One problem faced by the then Secretary of State Hilary Benn and his officials at DfID, and a partial explanation for their moral evasion, was simply that the department is under political pressure to spend its budget each year. "It's supply side pressure," in Clay's words. "Most departments have the Treasury breathing down their necks to spend less. DfID is unique in that it is required to spend more, and farther away from scrutiny than any other department." As the Africa expert Michela Wrong points out, this places DfID in a difficult — indeed, morally absurd — position, since if even relatively well-governed African countries like Kenya are excluded from the list of recipients on the ground of political corruption, the UK would be in danger of having nobody to give its money to at all.

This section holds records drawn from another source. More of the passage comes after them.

agreed within about 0.2 eV for one ligand, but with more they differed by 0.6 to 1.5 eV in 10 of 38 pairs. With a deeper search on both, 10 of 64 pairs still differed by 0.5 to 3.0 eV."], "members": [{"member": "1", "note": "[La's share of the crystal] + H₂ → LaHF₂ + HF.", "r²SCAN+rVV10": 7.08, "HSE06-D3(BJ)": 6.74, "rev-vdW-DF2": 6.42, "RPBE": 4.78, "ωB97M-V": 7.13}, {"member": "2", "note": "[La's share of the crystal] + 2 H₂ → LaH₂F + 2 HF.", "r²SCAN+rVV10": 9.64, "HSE06-D3(BJ)": 9.11, "rev-vdW-DF2": 8.97, "RPBE": 7.24, "ωB97M-V": 9.59}, {"member": "3", "note": "[La's share of the crystal] + 3 H₂ → LaH₃ + 3 HF.", "r²SCAN+rVV10": 12.24, "HSE06-D3(BJ)": 11.53, "rev-vdW-DF2": 11.59, "RPBE": 9.74, "ωB97M-V": 12.09}], "agreement": {"margin": 0.03, "all methods but RPBE": {"on_each_member's_sign": {"agree": 3, "disagree": 0}, "on_each_pair's_order": {"agree": 3, "disagree": 0}}, "all methods": {"on_each_member's_sign": {"agree": 3, "disagree": 0}, "on_each_pair's_order": {"agree": 3, "disagree": 0}}, "HSE06-D3(BJ) against r²SCAN+rVV10": {"on_each_member's_sign": {"agree": 3, "disagree": 0}, "on_each_pair's_order": {"agree": 3, "disagree": 0}, "mean_difference": -0.527, "mean_absolute_difference_as_percent_of_the_mean_size": 5.5, "mean_absolute_difference_in_changes_between_members_as_percent_of_their_mean_size": 7.2}, "rev-vdW-DF2 against r²SCAN+rVV10": {"on_each_member's_sign": {"agree": 3, "disagree": 0}, "on_each_pair's_order": {"agree": 3, "disagree": 0}, "mean_difference": -0.66, "mean_absolute_difference_as_percent_of_the_mean_size": 6.8, "mean_absolute_difference_in_changes_between_members_as_percent_of_their_mean_size": 0.4}, "ωB97M-V against r²SCAN+rVV10": {"on_each_member's_sign": {"agree": 3, "disagree": 0}, "on_each_pair's_order": {"agree": 3, "disagree": 0}, "mean_difference": -0.05, "mean_absolute_difference_as_percent_of_the_mean_size": 0.9, "mean_absolute_difference_in_changes_between_members_as_percent_of_their_mean_size": 3.9}, "RPBE against r²SCAN+rVV10": {"on_each_member's_sign": {"agree": 3, "disagree": 0}, "on_each_pair's_order": {"agree": 3, "disagree": 0}, "mean_difference": -2.4, "mean_absolute_difference_as_percent_of_the_mean_size": 24.9, "mean_absolute_difference_in_changes_between_members_as_percent_of_their_mean_size": 3.9}}}, {"quantity": "the energy to take up the last ligand from another reagent, in eV", "methods_and_checks": ["A model of a step in thermal atomic layer etching. Materials and reagents are varied systematically, so this pair needn't be a known or workable etch. Each value is the energy of its equation's right side less the left, so a large positive one is a very unfavourable step. What isn't in square brackets is a gas. Each gas is the one written molecule, though some would condense or form dimers, as those of Al and Ga do strongly. Plane-wave PAW DFT, with no zero-point terms. Learned potentials proposed the structures, r²SCAN+rVV10 converged them, and any other method is a single point on those. RPBE has no dispersion term, so can put a state that dispersion binds, as it does a large adsorbed molecule, far too high. This sort missed our check against the temperatures at which chlorosilanes and TiCl₄ begin to etch fluoride powders, which tests only an order. Over 17 cases, the energy of an atom's whole removal from one flat face in r²SCAN+rVV10 put 28 of 38 like pairs (74%) in the measured order, where the mark was 75% and chance gives 50%. Those cases rest on seven slabs, and no other ligand or sort of surface was tested. With two or more ligands on the atom, one search alone can miss a far lower form. On matching slabs of Hf and Zr compounds, its summed uptakes agreed within about 0.2 eV for one ligand, but with more they differed by 0.6 to 1.5 eV in 10 of 38 pairs. With a deeper search on both, 10 of 64 pairs still differed by 0.5 to 3.0 eV."], "members": [{"member": "1", "note": "[surface] + SiH₄ → [La with 1 H] + SiH₃F.", "r²SCAN+rVV10": 1.15, "HSE06-D3(BJ)": 1.01, "rev-vdW-DF2": 1.05, "RPBE": 0.83, "ωB97M-V": 1.15}, {"member": "2", "note": "[La with 1 H] + SiH₄ → [La with 2 H] + SiH₃F. With 2 H, a form with a ligand on a neighbouring atom may lie lower.", "r²SCAN+rVV10": 1.32, "HSE06-D3(BJ)": 1.23, "rev-vdW-DF2": 1.29, "RPBE": 1.22, "ωB97M-V": 1.28}, {"member": "3", "note": "[La with 2 H] + SiH₄ → [La with 3 H] + SiH₃F. With 2 H, a form with a ligand on a neighbouring atom may lie lower. With 3 H, a form with a ligand on a neighbouring atom may lie lower.", "r²SCAN+rVV10": 1.27, "HSE06-D3(BJ)": 1.11, "rev-vdW-DF2": 1.17, "RPBE": 1.02, "ωB97M-V": 1.24}], "agreement": {"margin": 0.03, "all methods but RPBE": {"on_each_member's_sign": {"agree": 3, "disagree": 0}, "on_each_pair's_order": {"agree": 3, "disagree": 0}}, "all methods": {"on_each_member's_sign": {"agree": 3, "disagree": 0}, "on_each_pair's_order": {"agree": 3, "disagree": 0}}, "HSE06-D3(BJ) against r²SCAN+rVV10": {"on_each_member's_sign": {"agree": 3, "disagree": 0}, "on_each_pair's_order": {"agree": 3, "disagree": 0}, "mean_difference": -0.13, "mean_absolute_difference_as_percent_of_the_mean_size": 10.4, "mean_absolute_difference_in_changes_between_members_as_percent_of_their_mean_size": 41.2}, "rev-vdW-DF2 against r²SCAN+rVV10": {"on_each_member's_sign": {"agree": 3, "disagree": 0}, "on_each_pair's_order": {"agree": 3, "disagree": 0}, "mean_difference": -0.0767, "mean_absolute_difference_as_percent_of_the_mean_size": 6.1, "mean_absolute_difference_in_changes_between_members_as_percent_of_their_mean_size": 41.2}, "ωB97M-V against r²SCAN+rVV10": {"on_each_member's_sign": {"agree": 3, "disagree": 0}, "on_each_pair's_order": {"agree": 3, "disagree": 0}, "mean_difference": -0.0233, "mean_absolute_difference_as_percent_of_the_mean_size": 1.9, "mean_absolute_difference_in_changes_between_members_as_percent_of_their_mean_size": 23.5}, "RPBE against r²SCAN+rVV10": {"on_each_member's_sign": {"agree": 3, "disagree": 0}, "on_each_pair's_order": {"agree": 3, "disagree": 0}, "mean_difference": -0.223, "mean_absolute_difference_as_percent_of_the_mean_size": 17.9, "mean_absolute_difference_in_changes_between_members_as_percent_of_their_mean_size": 129.4}}}, {"quantity": "the energy of the whole removal from this site by that reagent, in eV", "methods_and_checks": ["A model of a step in thermal atomic layer etching. Materials and reagents are varied systematically, so this pair needn't be a known or workable etch. Each value is the energy of its equation's right side less the left, so a large positive one is a very unfavourable step. What isn't in square brackets is a gas. Each gas is the one written molecule, though some would condense or form dimers, as those of Al and Ga do strongly. Plane-wave PAW DFT, with no zero-point terms. Learned potentials proposed the structures, r²SCAN+rVV10 converged them, and any other method is a single point on those. RPBE has no dispersion term, so can put a state that dispersion binds, as it does a large adsorbed molecule, far too high. This sort missed our check against the temperatures at which chlorosilanes and TiCl₄ begin to etch fluoride powders, which tests only an order. Over 17 cases, the energy of an atom's whole removal from one flat face in r²SCAN+rVV10 put 28 of 38 like pairs (74%) in the measured order, where the mark was 75% and chance gives 50%. Those cases rest on seven slabs, and no other ligand or sort of surface was tested. With two or more ligands on the atom, one search alone can miss a far lower form. On matching slabs of Hf and Zr compounds, its summed uptakes agreed within about 0.2 eV for one ligand, but with more they differed by 0.6 to 1.5 eV in 10 of 38 pairs. With a deeper search on both, 10 of 64 pairs still differed by 0.5 to 3.0 eV."], "members": [{"member": "1", "note": "[surface] + SiH₄ → [vacancy] + LaHF₂ + SiH₃F.", "r²SCAN+rVV10": 7.65, "HSE06-D3(BJ)": 7.2, "rev-vdW-DF2": 6.71, "RPBE": 4.47, "ωB97M-V": 7.8}, {"member": "2", "note": "[surface] + 2 SiH₄ → [vacancy] + LaH₂F + 2 SiH₃F.", "r²SCAN+rVV10": 9.06, "HSE06-D3(BJ)": 8.58, "rev-vdW-DF2": 8.17, "RPBE": 5.96, "ωB97M-V": 9.15}, {"member": "3", "note": "[surface] + 3 SiH₄ → [vacancy] + LaH₃ + 3 SiH₃F.", "r²SCAN+rVV10": 10.51, "HSE06-D3(BJ)": 10.0, "rev-vdW-DF2": 9.68, "RPBE": 7.49, "ωB97M-V": 10.55}], "agreement": {"margin": 0.03, "all methods but RPBE": {"on_each_member's_sign": {"agree": 3, "disagree": 0}, "on_each_pair's_order": {"agree": 3, "disagree": 0}}, "all methods": {"on_each_member's_sign": {"agree": 3, "disagree": 0}, "on_each_pair's_order": {"agree": 3, "disagree": 0}}, "HSE06-D3(BJ) against r²SCAN+rVV10": {"on_each_member's_sign": {"agree": 3, "disagree": 0}, "on_each_pair's_order": {"agree": 3, "disagree": 0}, "mean_difference": -0.48, "mean_absolute_difference_as_percent_of_the_mean_size": 5.3, "mean_absolute_difference_in_changes_between_members_as_percent_of_their_mean_size": 2.1}, "rev-vdW-DF2 against r²SCAN+rVV10": {"on_each_member's_sign": {"agree": 3, "disagree": 0}, "on_each_pair's_order": {"agree": 3, "disagree": 0}, "mean_difference": -0.887, "mean_absolute_difference_as_percent_of_the_mean_size": 9.8, "mean_absolute_difference_in_changes_between_members_as_percent_of_their_mean_size": 3.8}, "ωB97M-V against r²SCAN+rVV10": {"on_each_member's_sign": {"agree": 3, "disagree": 0}, "on_each_pair's_order": {"agree": 3, "disagree": 0}, "mean_difference": 0.0933, "mean_absolute_difference_as_percent_of_the_mean_size": 1.0, "mean_absolute_difference_in_changes_between_members_as_percent_of_their_mean_size": 3.8}, "RPBE against r²SCAN+rVV10": {"on_each_member's_sign": {"agree": 3, "disagree": 0}, "on_each_pair's_order": {"agree": 3, "disagree": 0}, "mean_difference": -3.1, "mean_absolute_difference_as_percent_of_the_mean_size": 34.2, "mean_absolute_difference_in_changes_between_members_as_percent_of_their_mean_size": 5.6}}}]}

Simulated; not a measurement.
{"formula": "NpNbO4", "space_group": "C2/c", "property": "effective masses", "method": {"name": "r²SCAN without spin–orbit coupling or phonons, as the bare bands' conductivity masses, averaged over each edge's carriers at 300 K", "program": "The DFT code and BoltzTraP2 26.3.1"}, "notes": ["A carrier's mass is the harmonic mean over directions.", "The distance to the next band is the least at one k-point, among the states within 0.1 eV of the edge.", "The moments are held in their order, which a real crystal may have lost at 300 K. Another order, even of nearly the same energy, can halve or double a heavy mass.", "Values are capped at 50 mₑ. A heavier mass is only rough, and the interpolation's noise can make it far too light.", "In reality an actinide's 5f bands are much changed by spin–orbit coupling and by correlation, which are left out, so the figures for any edge that is made of them are only a rough guide.", "The remaining notes are on the crystal's structure and ground state.", "A partly filled 5f shell has several states in r²SCAN, and a calculation can end in one that is up to 0.1 eV per atom above the lowest, with another gap and another ranking of the magnetic orders.", "The ground state's moments on neptunium are the spins alone, without the orbital moments that spin–orbit coupling brings. The real moments on neptunium, and their order, may be quite different, or they may vanish.", "r²SCAN puts the filled 5f levels of neptunium too high and the empty ones too low, so the real gap may be much wider than r²SCAN's, as it was by 1.5 to 2 eV in our tests of three dioxides.", "With spin–orbit coupling a gap in r²SCAN is usually too narrow, so it needn't be nearer the real one than the gap without.", "r²SCAN can choose the wrong magnetic order, or give one to a crystal that really has none."], "caution": "Some of these results are doubtful; see the notes after them.", "values": {"electron_mass_mₑ": 2.6, "electron_masses_by_direction_mₑ": {"at 18° from c": 1.3, "at 18° from the normal to the bc plane": 4.2, "along b": 7.2}, "electron_density_of_states_mass_mₑ": 4.5, "effective_density_of_conduction_states_at_300_K_per_cm3": 2.4e+20, "distance_to_the_next_conduction_band_of_its_spin_eV": 0.08, "hole_mass_mₑ": 14, "hole_masses_by_direction_mₑ": {"at 9° from a": 7.0, "at 9° from the normal to the ab plane": 14, "along b": "over 50"}, "hole_density_of_states_mass_mₑ": 15, "effective_density_of_valence_states_at_300_K_per_cm3": 1.5e+21, "distance_to_the_next_valence_band_of_its_spin_eV": 0.0}, "structure": {"cell": {"a": 7.194, "b": 11.318, "c": 5.152, "beta": 130.41}, "sites": [["Np", "4e", 0, 0.1324, 0.25], ["Nb", "4e", 0, 0.6007, 0.25], ["O", "8f", 0.1503, 0.2928, 0.6593], ["O", "8f", 0.237, 0.468, 0.1983]], "relaxed_in": "r²SCAN", "starting_structure": "a calculated one, made by putting other elements into a structure from the Materials Project or the Crystallography Open Database and relaxing it with the learned potential PET-OMat"}, "ground_state": {"method": "r²SCAN", "program": "dft", "energy_above_hull_meV_per_atom": 0, "magnetic_order": "antiferromagnetic"}, "notes_on_the_results": {"notes": ["Holes: 7.05 mₑ at 9° from a, 13.8 at 9° from the normal to the ab plane and 2100 along b, with a harmonic mean of 14.0. Their density-of-states mass, with all bands and valleys, is 15.1 mₑ. At the edge's own wavevector, the next band of its spin lies 0.15 eV lower. Among the states within 0.1 eV of the edge, that vertical distance falls to zero.", "The gap of these bands, 0.76 eV, is well under HSE06's, 1.74, so their edges may be other states than the real ones, or have other shapes.", "The magnetic cell is twice as large as the crystal's primitive cell. That folds the bands, so the next band can be the same one, brought from another wavevector."], "on_the_method": {"known_error": "We have no test on magnets or on bands as narrow as its holes', whose masses depend strongly on the functional, and whose real carriers often hop as small polarons."}}, "run_times": {"this_property": ["r²SCAN single point with band energies, 7 runs (24 atoms, 128 k-points, spin-polarised): from 92 s (bands at 2 k-points) to 5.2 min (bands at 320 k-points) on 16 vCPUs (Intel Xeon), summing to 20 min.", "BoltzTraP2, band interpolation and Boltzmann transport (24 atoms, 26 bands, 588 irreducible k-points): 39 s on 4 vCPUs (AMD EPYC).", "Together these used 5.5 vCPU-hours."]}}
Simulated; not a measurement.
{"formula": "C19H14FN3O3", "space_group": "P-1", "property": "electric field gradients and quadrupole couplings", "method": {"name": "r²SCAN+rVV10", "program": "dft", "known_error": "In our tests on 74 crystals, 83 quadrupole couplings of various elements lay typically 10% from the measured ones, and within 25% four times in five, though small ones can be far off."}, "notes": ["The gradients are for atoms at rest. Vzz is the tensor's principal value of largest size. A coupling is the size of eQVzz/h, for the isotope's tabulated quadrupole moment Q (Stone, IAEA, INDC(NDS)-0833, 2021). A site's number counts its element's sites in the structure's order.", "Our tests had no ²H, and no ¹⁴N in a molecule. Where water or a CH₃, NH₃ or NH₄ group turns, a measured coupling is an average, and can be far smaller.", "The remaining notes are on the crystal's structure and ground state.", "In a crystal of molecules, the gap in r²SCAN+rVV10 was typically 35 to 45% narrower than by G₀W₀ in our tests."], "caution": "Some of these results are doubtful; see the notes after them.", "structure": {"cell": {"a": 7.484, "b": 8.464, "c": 12.895, "alpha": 82.02, "beta": 74.95, "gamma": 80.62}, "sites": [["C", "2i", 0.0346, 0.4737, 0.3171], ["C", "2i", 0.0413, 0.2264, 0.7108], ["C", "2i", 0.0853, 0.3739, 0.7123], ["C", "2i", 0.1429, 0.0731, 0.7438], ["C", "2i", 0.1415, 0.3939, 0.2153], ["C", "2i", 0.1604, 0.514, 0.381], ["C", "2i", 0.1681, 0.2268, 0.2173], ["C", "2i", 0.1757, 0.0436, 0.8469], ["C", "2i", 0.2002, 0.6707, 0.3775], ["C", "2i", 0.2106, 0.4871, 0.1196], ["C", "2i", 0.2101, 0.9573, 0.6708], ["C", "2i", 0.2489, 0.389, 0.7431], ["C", "2i", 0.2616, 0.1585, 0.1235], ["C", "2i", 0.2789, 0.9001, 0.8757], ["C", "2i", 0.3018, 0.4147, 0.0264], ["C", "2i", 0.3157, 0.8153, 0.6994], ["C", "2i", 0.3287, 0.2482, 0.0271], ["C", "2i", 0.3511, 0.7871, 0.8016], ["C", "2i", 0.375, 0.8799, 0.3963], ["H", "2i", 0.0559, 0.6105, 0.6315], ["H", "2i", 0.1179, 0.1512, 0.2904], ["H", "2i", 0.1195, 0.1324, 0.9041], ["H", "2i", 0.183, -0.0175, 0.5912], ["H", "2i", 0.1916, 0.6173, 0.117], ["H", "2i", 0.2554, 0.9717, 0.4173], ["H", "2i", 0.3044, 0.8774, 0.9557], ["H", "2i", 0.3525, 0.4871, 0.9517], ["H", "2i", 0.3721, 0.7266, 0.6421], ["H", "2i", 0.4034, 0.6295, 0.4534], ["H", "2i", 0.4008, 0.19, 0.9552], ["H", "2i", 0.4353, 0.6766, 0.8228], ["H", "2i", 0.4412, 0.903, 0.3105], ["H", "2i", 0.4747, 0.8856, 0.4433], ["O", "2i", 0.1094, 0.7942, 0.325], ["O", "2i", 0.1933, 0.2524, 0.4491], ["O", "2i", 0.3569, 0.4143, 0.4909], ["N", "2i", 0.2403, 0.3892, 0.4417], ["N", "2i", 0.3207, 0.7192, 0.4206], ["N", "2i", 0.3836, 0.407, 0.766], ["F", "2i", 0.2898, -0.0042, 0.1265]], "relaxed_in": "r²SCAN+rVV10", "starting_structure": "a measured one from the Crystallography Open Database"}, "values": {"sites": {"C1": {"Vzz_1e21_V_per_m2": -1.29, "asymmetry": 0.49}, "C2": {"Vzz_1e21_V_per_m2": -3.77, "asymmetry": 0.44}, "C3": {"Vzz_1e21_V_per_m2": 1.14, "asymmetry": 0.66}, "C4": {"Vzz_1e21_V_per_m2": -1.81, "asymmetry": 0.96}, "C5": {"Vzz_1e21_V_per_m2": 2.42, "asymmetry": 0.65}, "C6": {"Vzz_1e21_V_per_m2": 2.77, "asymmetry": 0.8}, "C7": {"Vzz_1e21_V_per_m2": 2.19, "asymmetry": 0.11}, "C8": {"Vzz_1e21_V_per_m2": 2.98, "asymmetry": 0.21}, "C9": {"Vzz_1e21_V_per_m2": -2.96, "asymmetry": 0.26}, "C10": {"Vzz_1e21_V_per_m2": 2.43, "asymmetry": 0.19}, "C11": {"Vzz_1e21_V_per_m2": 2.94, "asymmetry": 0.18}, "C12": {"Vzz_1e21_V_per_m2": -3.45, "asymmetry": 0.07}, "C13": {"Vzz_1e21_V_per_m2": -4.5, "asymmetry": 0.85}, "C14": {"Vzz_1e21_V_per_m2": 3.06, "asymmetry": 0.08}, "C15": {"Vzz_1e21_V_per_m2": 3.23, "asymmetry": 0.1}, "C16": {"Vzz_1e21_V_per_m2": 3.05, "asymmetry": 0.07}, "C17": {"Vzz_1e21_V_per_m2": 2.3, "asymmetry": 0.24}, "C18": {"Vzz_1e21_V_per_m2": 3.49, "asymmetry": 0.01}, "C19": {"Vzz_1e21_V_per_m2": 3.69, "asymmetry": 0.07}, "H1": {"Vzz_1e21_V_per_m2": 2.62, "asymmetry": 0.01, "isotope": "2H", "quadrupole_coupling_size_MHz": 0.181, "highest_NQR_line_MHz": 0.137}, "H2": {"Vzz_1e21_V_per_m2": 2.94, "asymmetry": 0.07, "isotope": "2H", "quadrupole_coupling_size_MHz": 0.203, "highest_NQR_line_MHz": 0.156}, "H3": {"Vzz_1e21_V_per_m2": 2.84, "asymmetry": 0.07, "isotope": "2H", "quadrupole_coupling_size_MHz": 0.197, "highest_NQR_line_MHz": 0.151}, "H4": {"Vzz_1e21_V_per_m2": 2.88, "asymmetry": 0.07, "isotope": "2H", "quadrupole_coupling_size_MHz": 0.199, "highest_NQR_line_MHz": 0.153}, "H5": {"Vzz_1e21_V_per_m2": 2.89, "asymmetry": 0.08, "isotope": "2H", "quadrupole_coupling_size_MHz": 0.2, "highest_NQR_line_MHz": 0.154}, "H6": {"Vzz_1e21_V_per_m2": 2.78, "asymmetry": 0.05, "isotope": "2H", "quadrupole_coupling_size_MHz": 0.192, "highest_NQR_line_MHz": 0.147}, "H7": {"Vzz_1e21_V_per_m2": 2.87, "asymmetry": 0.05, "isotope": "2H", "quadrupole_coupling_size_MHz": 0.198, "highest_NQR_line_MHz": 0.151}, "H8": {"Vzz_1e21_V_per_m2": 2.91, "asymmetry": 0.05, "isotope": "2H", "quadrupole_coupling_size_MHz": 0.201, "highest_NQR_line_MHz": 0.153}, "H9": {"Vzz_1e21_V_per_m2": 2.84, "asymmetry": 0.06, "isotope": "2H", "quadrupole_coupling_size_MHz": 0.196, "highest_NQR_line_MHz": 0.15}, "H10": {"Vzz_1e21_V_per_m2": 3.22, "asymmetry": 0.14, "isotope": "2H", "quadrupole_coupling_size_MHz": 0.223, "highest_NQR_line_MHz": 0.175}, "H11": {"Vzz_1e21_V_per_m2": 2.87, "asymmetry": 0.05, "isotope": "2H", "quadrupole_coupling_size_MHz": 0.198, "highest_NQR_line_MHz": 0.151}, "H12": {"Vzz_1e21_V_per_m2": 2.86, "asymmetry": 0.05, "isotope": "2H", "quadrupole_coupling_size_MHz": 0.197, "highest_NQR_line_MHz": 0.15}, "H13": {"Vzz_1e21_V_per_m2": 2.7, "asymmetry": 0.07, "isotope": "2H", "quadrupole_coupling_size_MHz": 0.186, "highest_NQR_line_MHz": 0.143}, "H14": {"Vzz_1e21_V_per_m2": 2.76, "asymmetry": 0.07, "isotope": "2H", "quadrupole_coupling_size_MHz": 0.191, "highest_NQR_line_MHz": 0.147}, "O1": {"Vzz_1e21_V_per_m2": 16.5, "asymmetry": 0.35, "isotope": "17O", "quadrupole_coupling_size_MHz": 10.2, "highest_NQR_line_MHz": 2.99}, "O2": {"Vzz_1e21_V_per_m2": 20.7, "asymmetry": 0.98, "isotope": "17O", "quadrupole_coupling_size_MHz": 12.8, "highest_NQR_line_MHz": 3.4}, "O3": {"Vzz_1e21_V_per_m2": 21.5, "asymmetry": 0.81, "isotope": "17O", "quadrupole_coupling_size_MHz": 13.3, "highest_NQR_line_MHz": 3.64}, "N1": {"Vzz_1e21_V_per_m2": 2.24, "asymmetry": 0.37, "Vzz_axis": "at 33° to its shortest bond (to O)", "isotope": "14N", "quadrupole_coupling_size_MHz": 1.11, "highest_NQR_line_MHz": 0.932}, "N2": {"Vzz_1e21_V_per_m2": -6.14, "asymmetry": 0.68, "Vzz_axis": "at 83° to the line to its nearest atom, an H", "isotope": "14N", "quadrupole_coupling_size_MHz": 3.04, "highest_NQR_line_MHz": 2.79}, "N3": {"Vzz_1e21_V_per_m2": -7.78, "asymmetry": 0.24, "Vzz_axis": "towards a neighbouring C", "isotope": "14N", "quadrupole_coupling_size_MHz": 3.84, "highest_NQR_line_MHz": 3.12}, "F": {"Vzz_1e21_V_per_m2": 27.2, "asymmetry": 0.18}}}, "ground_state": {"method": "r²SCAN+rVV10", "program": "dft", "energy_above_hull_meV_per_atom": 359, "magnetic_order": "none"}, "notes_on_the_results": {"notes": ["By Löwdin's projections, N1's p orbital along the axis of Vzz holds 0.97 electrons, and the two across it 1.16 each on average; N2's p orbital along the axis of Vzz holds 1.53 electrons, and the two across it 1.24 each on average; N3's p orbital along the axis of Vzz holds 1.49 electrons, and the two across it 1.12 each on average. These counts move charge from anions to cations, so they compare only between sites with like neighbours, and to about 0.03 electron. In our tests such counts followed large changes of a gradient, but not always those of about 10%.", "Where the asymmetry is near 1, Vzz's sign and axis say little.", "The remaining notes are on the crystal's structure and ground state.", "Its volume ends 7% smaller than in the measured structure from which it began. The calculation leaves out thermal and zero-point expansion."]}, "run_times": {"this_property": ["r²SCAN+rVV10 single point with electric field gradients (80 atoms, 72 k-points): 72 s on 16 vCPUs (Intel Xeon).", "r²SCAN+rVV10 single point (80 atoms, 72 k-points): 1.7 min on 16 vCPUs (Intel Xeon).", "Together these used 47 vCPU-minutes."]}}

Another factor weighing on the minds of DfID officials is the rising influence of China, which has increased its trade with Africa 15-fold since 2000, and was described in a leaked US diplomatic cable in 2010 as "a pernicious economic competitor with no morals". China's willingness to deal with literally anyone — even Zimbabwe's Robert Mugabe and Omar al-Bashir of Sudan — is a serious deterrent to anyone seeking to raise standards of governance in Britain's aid partners. If the British refuse aid to Kenya because of concerns over the abuse of funds, so the argument goes, China is more than willing to take Britain's place, no questions asked. The essential wisdom of this was demonstrated when Britain's High Commissioner to Malawi was expelled from the country in 2011 for describing President Bingu wa Mutharika as "ever more autocratic and intolerant of criticism". By contrast, Mutharika boasted that China had given Malawi aid with no strings attached.
This is a strong argument, but it is ironic that DfID officials have been advancing it. When Tony Blair's government separated DfID from the Foreign Office in 1997, assigning the new department its own budget, the move was explained as a way of ensuring that Britain's aid would not be given or withheld for reasons of national interest as determined by the Foreign Office. Yet in the Githongo affair, DfID found itself arguing that British aid must be continued regardless of the moral case against, simply in order to preempt Chinese influence. By contrast, some Foreign Office officials courageously argued that Britain should do the right thing and back the whistleblower, regardless of the short-term impact on Britain's influence.
Justine Greening, who took over from Andrew Mitchell as Secretary of State for International Development in the September reshuffle, is reported to have been reluctant to take on her new portfolio. If she feels short of allies in Whitehall, perhaps she should pick up the phone and talk to Andrew Mwenda, who encouraged her predecessor to cut Britain's aid. "As Africans," Mwenda wrote, "we urge the generous-spirited British to reconsider an aid programme they can ill afford, and which we do not want or need."